When it comes to dividing up the assets in the event of a divorce, a prenuptial agreement can be reached between a couple before their marriage. However, the landmark Supreme Court case of Radmacher v Granatino in 2010, decided that a judge during divorce proceedings can decide if it is fair or not to hold the parties to the agreement.

Daniel Theron, a partner at Giambrone & Partners, cited some of the requirements for a prenup to be given weight by the court: “The agreement must be entered into freely, the future spouses must have a full appreciation of the implications of the agreement, it must be fair to hold the spouses to the agreement, they must have independent legal advice, it must be signed 28 days before marriage and it must be signed as a deed.”

Jack emphasises that same-sex couples might have a greater need for a prenup, considering they tend to “get married in later life and have money and even property”. He says, “In the event of a divorce, a prenup is helpful because it can help prevent excessive litigation. It’s a mature decision to enter into a prenup and it’s for their own protection.”

Divorce proceedings were straightforward for Tortice-Lunn. “It was an easy get out,” he says jokingly. A financial agreement was drawn up by solicitors in January 2019, dividing up the couple’s assets. Once they got divorced in 2020 it “was a normal standard process, we already knew the reasons we were citing, it was all done in six months.” For him, it was the emotional side of divorce that took its toll.

Tortice-Lunn’s experience of marriage has not deterred him from marrying in the future, though. “I’d definitely do it again.

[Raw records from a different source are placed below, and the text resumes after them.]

DFT results

r2SCAN gives Sn₂AlSr (P2₁/m) a formation energy of -0.4 eV/atom.
r2SCAN gives InAu₃Cu₄ (Pmma) a formation energy of -0.1 eV/atom.
r2SCAN predicts that In₂Au₈Mg (Immm) has a formation energy of -0.2 eV/atom.
r2SCAN+rVV10 gives PuCuKSe₃ (Cmcm) a formation energy of -1.3 eV/atom.
r2SCAN predicts that Ni₄MgP₃ (P4/mmm) has a formation energy of -0.6 eV/atom.
r2SCAN predicts that InSrBa₄ (P4/mmm) has a formation energy of -0.2 eV/atom.
r2SCAN+rVV10 gives Li₃BiO(OH)₄·2H₂O (P1̄) a formation energy of -1.4 eV/atom.
r2SCAN gives Ta2Nb2Pd (Fmmm) a formation energy of -0.1 eV/atom.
Compound	Symmetry	System	Theory	E_vac − EF [eV]
La3RuSn(010) surface	P21/m, No. 11	d_slab = 10.9 Å	EV93	1.85
IrNiSi4(11-20) surface	R-3m, No. 166	d_slab = 5.9 Å	rev-vdW-DF2	5.04
Sc4Co2Au	-	slab model of the (0001) surface, thickness: approx. 14 Å, indexing: ordered cell, substitution: Zr for outermost Sc	LDA	3.03
Ti2AlO5	Cmcm	(001) surface, 9.7 Å film	PBEsol	3.10
HfTi2Si2	P4/mbm	(101) surface, 6.0 Å film	HSE06	3.57
La4PdNi(101) surface	P4/mcc, No. 124	d_slab = 7.1 Å	WC	2.23
ScCl	R-3m, No. 166	atomically thin sheet, 3-layer stack	r2SCAN+rVV10	4.42
MgYNi2Si2(10-10) surface	P-3m1, No. 164	d_slab = 13.9 Å	vdW-DF-cx	4.44
Sc3PdGe3(001) surface	C2/m, No. 12	d_slab = 12.3 Å	optPBE-vdW	3.82
Y4ZnGa3(100) surface	Imm2, No. 44	d_slab = 6.0 Å	PBEsol	3.20
BaSrF2(11-20) surface	R-3m, No. 166	d_slab = 8.8 Å	PBEsol	2.22
Ti2MoAl(110) surface	P4/mmm, No. 123	d_slab = 9.1 Å	rev-vdW-DF2	4.76
InGa2P2Sb(010) surface	Imm2, No. 44	d_slab = 6.2 Å	optB88-vdW	4.71
CoCu4Al5(010) surface	C2/m, No. 12	d_slab = 4.0 Å	PBEsol	4.55
MnNi5	-	slab model of the (10-10) surface, ~7 Å thick ({11-20} of the parent hexagonal lattice), outermost Ni replaced by Pd	vdW-DF-cx	4.79
V4N3(100) surface	I4/mmm, No. 139	d_slab = 4.0 Å	HISS	3.52
BaMnFeP2(100) surface	I-4m2, No. 119	d_slab = 5.7 Å	r2SCAN+rVV10	3.24
Ni4CuSe8(001) surface	F-43m, No. 216	d_slab = 4.9 Å	PBEsol	5.21
TiPd(010) surface	P21/m, No. 11	d_slab = 11.3 Å	PBEsol	4.28
PtAgCu2(100) surface	I4/mmm, No. 139	d_slab = 4.0 Å	PBEsol	4.79
TiNiSi2(100) surface	P4/nmm, No. 129	d_slab = 10.7 Å	r2SCAN	4.53
Pd3Au2Al	Cmmm	(010) surface, 12.4 Å film	PBEsol	5.01
AlB2	-	slab model of the (10-11) surface, thickness of about 10 Å, with substitution of the outermost Al by Ti	r2SCAN	4.21
CoNi2Al2(001) surface	I4/mmm, No. 139	d_slab = 14.4 Å	HISS	4.71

Calculated properties

α-quartz SiO2 (P3221), Zr on Si's site next to interstitial H, charge 0, spin 1/2, about C1 symmetry, nucleus: H with 1 O at 0.98 Å, part of the defect, 2.86 Å from the atom with the most spin
functional: DD-PBE0 on HSE06 geometries
remark: this charge is never the stable one
¹H Fermi contact coupling: 55.1 MHz
axial component b of the ¹H hyperfine tensor (with A∥ = a + 2b): 2.29 MHz
integrated spin magnetization in the atom's Voronoi volume: 0.021 electrons

a-InGaZnO4 (cooling rate 270 K/ps), O atom (bonded to 2 Ga and 1 Zn; 3.37 Å from the defect) at an O vacancy (charge +2; the missing O was bonded to 1 In and 2 Zn; nearest metals Zn at 2.6 Å, Zn at 2.7 Å, In at 3.1 Å, Zn at 3.5 Å and Ga at 3.6 Å)
functional: DFT-r2SCAN
remark: not checked against measurements; a learned potential made the glass; includes a lasting rearrangement of the glass; without the cell's charged background, about 0.2 eV higher per unit of positive charge; with the core hole its sign may differ
ΔE_B(O 1s, initial state) with respect to the pristine-film O average: -0.23 eV
initial-state oxygen 1s core-electron binding energy minus that of the same atom without the defect: 0.40 eV

Ru (P63/mmc)
functional: DFT-PBEsol
volume per atom: 13.3 Å3/atom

Maybe even a couple more times!” And looking back on his marriage and relationship with Bear, Tortice-Lunn has no regrets. “If I was to do it again I would do it exactly the same,” he says. “Obviously the marriage wasn’t right for me, but the relationship was right for a seven-year period of my life. It’s an acceptable chapter of my life,” Tortice-Lunn says. “I did spend a lot of time feeling like my marriage was a failure and I had failed a community that fought for you to have the right to get married. I made it work for as long as it was meant to work,” he says.

Tortice-Lunn and Bear still bump into each other regularly. “We go to the same gym, it’s awkward and we just politely nod across the room. We’re never going to be friends, but we can breathe the same oxygen in the same room.”